Judgment affirmed. All the Justices concur.
No. 15558. SEPTEMBER 6, 1946.
STATEMENT OF FACTS BY JENKINS, PRESIDING JUSTICE.
Acting under the provisions of House Bill No. 793 (Act No. 634, General Assembly of 1946), the Stephens County Board of Education passed a resolution finding it to be in the interest of education in the Stephens County School District to issue bonds for the purpose of building and equipping equipping schoolhouses within the district. Pursuant to this resolution, an election was held in all the territory within the boundaries of Stephens County, except the areas embraced within the independent school systems of Toccoa and Martin; in which election a majority of the qualified voters voted in favor of the issuance of the bonds. The election was called, managed, the returns consolidated, and the result declared by the Stephens County Board of Education. The Solicitor-General of the Northeastern Judicial Circuit was duly notified, and proceedings were held in the Superior Court of Stephens County for the purpose of validating the bonds as provided in Chapter 87-3 of the Code.

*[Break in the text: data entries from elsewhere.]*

crystal & system & theory & remark & G(TS3, Sn-O breaking) − ΣG(isolated reactants) at 25 °C [kJ mol⁻¹] \\
\hline
the aqueous cleavage of the Sn-O bond of Sn(OH)3-OZn(OH)(H2O)2 (a cluster model of an oxide of In, Ga, Zn or Sn, such as IGZO or ITO) by HF with H3O⁺ & 3 further explicit waters, etchant at 1 mol/L, its parts already together, a path on which the metal first binds the new group & LC-ωPBE-D3(BJ)/SMD//B3LYP-D4 & this method missed its lab check; in ωB97M-V/SMD it lies below a neighboring minimum, so is no barrier from that side; includes the metal's uptake of water; the metal may hold too few waters; forms with a further bridge, which can be much lower, were left out & -144.9 \\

First-principles data

## monoclinic PdIr2Ge in P2_1/m
r2SCAN results
ρ: 15.99 g cm⁻³
E_compound − E_competing phases: 84 meV per atom
E_coh: 5.75 eV per atom
D(EF): 0.52 per eV per atom

## monoclinic Li2Zn6FeAlO14C2 in Pc
r2SCAN+U results
formation energy: -1.91 eV per atom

Simulation summary

When Fe_{Cu} (next to 8 Al, 4 Cu and 2 Ni) in PtNi2Cu3Al6 (space group #42) (1 of 6 replaced) is calculated with MS-B86bl, the density of states within about 0.4 eV of the Fermi level is 0.299 states/eV per atom, the spin polarisation near the Fermi level is -7.61 %, the net spin moment of the cell is 1.614 μB and the largest spin moment on one atom is 1.477 μB.

We ran DFT (LDA) on In_{Fe} in rhombohedral bismuth ferrite (1 of 8 replaced) and found that its net spin moment of the cell is 5 μB and its largest spin moment on one atom is 3.631 μB.

When neutral Hg_{Zn} (site 4 of 5) in ordered Hg0.375Zn0.625S0.5Se0.5 (space group #6) (32-atom cell, chemical potentials of the pure elements) is calculated with hybrid DFT (HSE06) (remark: doubtful: it includes the strain energy of another functional's geometry), the defect formation energy is 1.4 eV.

We ran hybrid DFT (HSE06) on Sb_{P} in CrPS4 (chromium thiophosphate) (space group #12) (1 of 6 replaced) and found that its calculated widest gap near the Fermi level is 1.986 eV, its calculated gap between filled and empty levels is 1.986 eV, its net spin moment of the cell is 18 μB and its largest spin moment on one atom is 3.019 μB. Experiment gives undoped CrPS4 (C2/m) an optical gap of 1.4 eV (optical absorption edge).

When a (100) film of Zn2In3 (about 11 Å thick, with Al for the outermost In) is calculated with hybrid DFT (HSE06), the work function is 4.3 eV.

When the (100) surface of CdZnO2 (space group Pna21) (5.9 Å film) is calculated with vdW-DF-cx, the calculated band gap is 1.0 eV.

We ran r2SCAN+rVV10 on neutral V_{O} (site 1 of 5) in CoBiAsO5 (space group #2) (supercell of 32 atoms) and found that its net spin moment of the cell is 12 μB and its largest spin moment on one atom is 2.636 μB.

When Br substituting for O in Mg2GeO4 (space group Fd-3m) (1 in 32) is calculated with DFT (PBEsol), the calculated widest gap near the Fermi level is 2.058 eV and the calculated gap between filled and empty levels is 0.000 eV. In the lab, Mg2GeO4 (spinel, Fd-3m) shows an optical gap of 5.1 eV (film, spectroscopic ellipsometry).

When the (010) surface plane of ordered K0.5Na0.5TlO (space group #8) (7.1 Å thick film) is calculated with DFT (LDA) (remark: doubtful: it includes the strain energy of another functional's geometry), the surface energy is 0.3 J/m².

We ran DFT (r2SCAN) on neutral V_{Sr} in Sr2AuZn4Sn3 (space group #115) (supercell of 30 atoms) and found that its mean outward shift of the defect site's first shell of neighbours is -0.009 Å and its largest shift of a host atom is 0.134 Å.

When the (11-20) surface plane of TiTaNb2C3 (space group #160) (7.8 Å thick film) is calculated with hybrid DFT (HSE06) (remark: doubtful: it includes the strain energy of another functional's geometry), the surface energy is 3.5 J/m².

When Mo_{Cr} in Ta3CrC4 (space group #123) (1 of 4 replaced) is calculated with DFT (r2SCAN) (remark: doubtful: it includes the strain energy of another functional's geometry), the substitution energy is 0.0 eV.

Van C. Nelms, a resident and taxpayer of the Stephens County School District, plaintiff in error, filed an intervention objecting to the validation of said bonds, contending that the Stephens County School District was not authorized to incur a bonded indebtedness separate from that of the county, and that to permit it to do so would be violative of the 7 per cent bonded indebtedness limitation imposed on counties, municipal corporations, and political divisions of the State by article VII, section VII, paragraph I, of the Constitution of 1945, for the reason that the Stephens County School District's share of the existing bonded indebtedness of Stephens County, when added to the bonded indebtedness sought to be incurred by the Stephens County School District, would exceed 7 per cent of the assessed valuation of the taxable property located within the Stephens County School District; and for the further reason that the Board of Education of Stephens County was not the proper authority, under the provisions of Chapter 87-2 of the Code, to call, hold, manage, consolidate, and declare the result of such an election.
Nelms assigns error on the order dismissing his intervention, and entering a decree validating said bonds.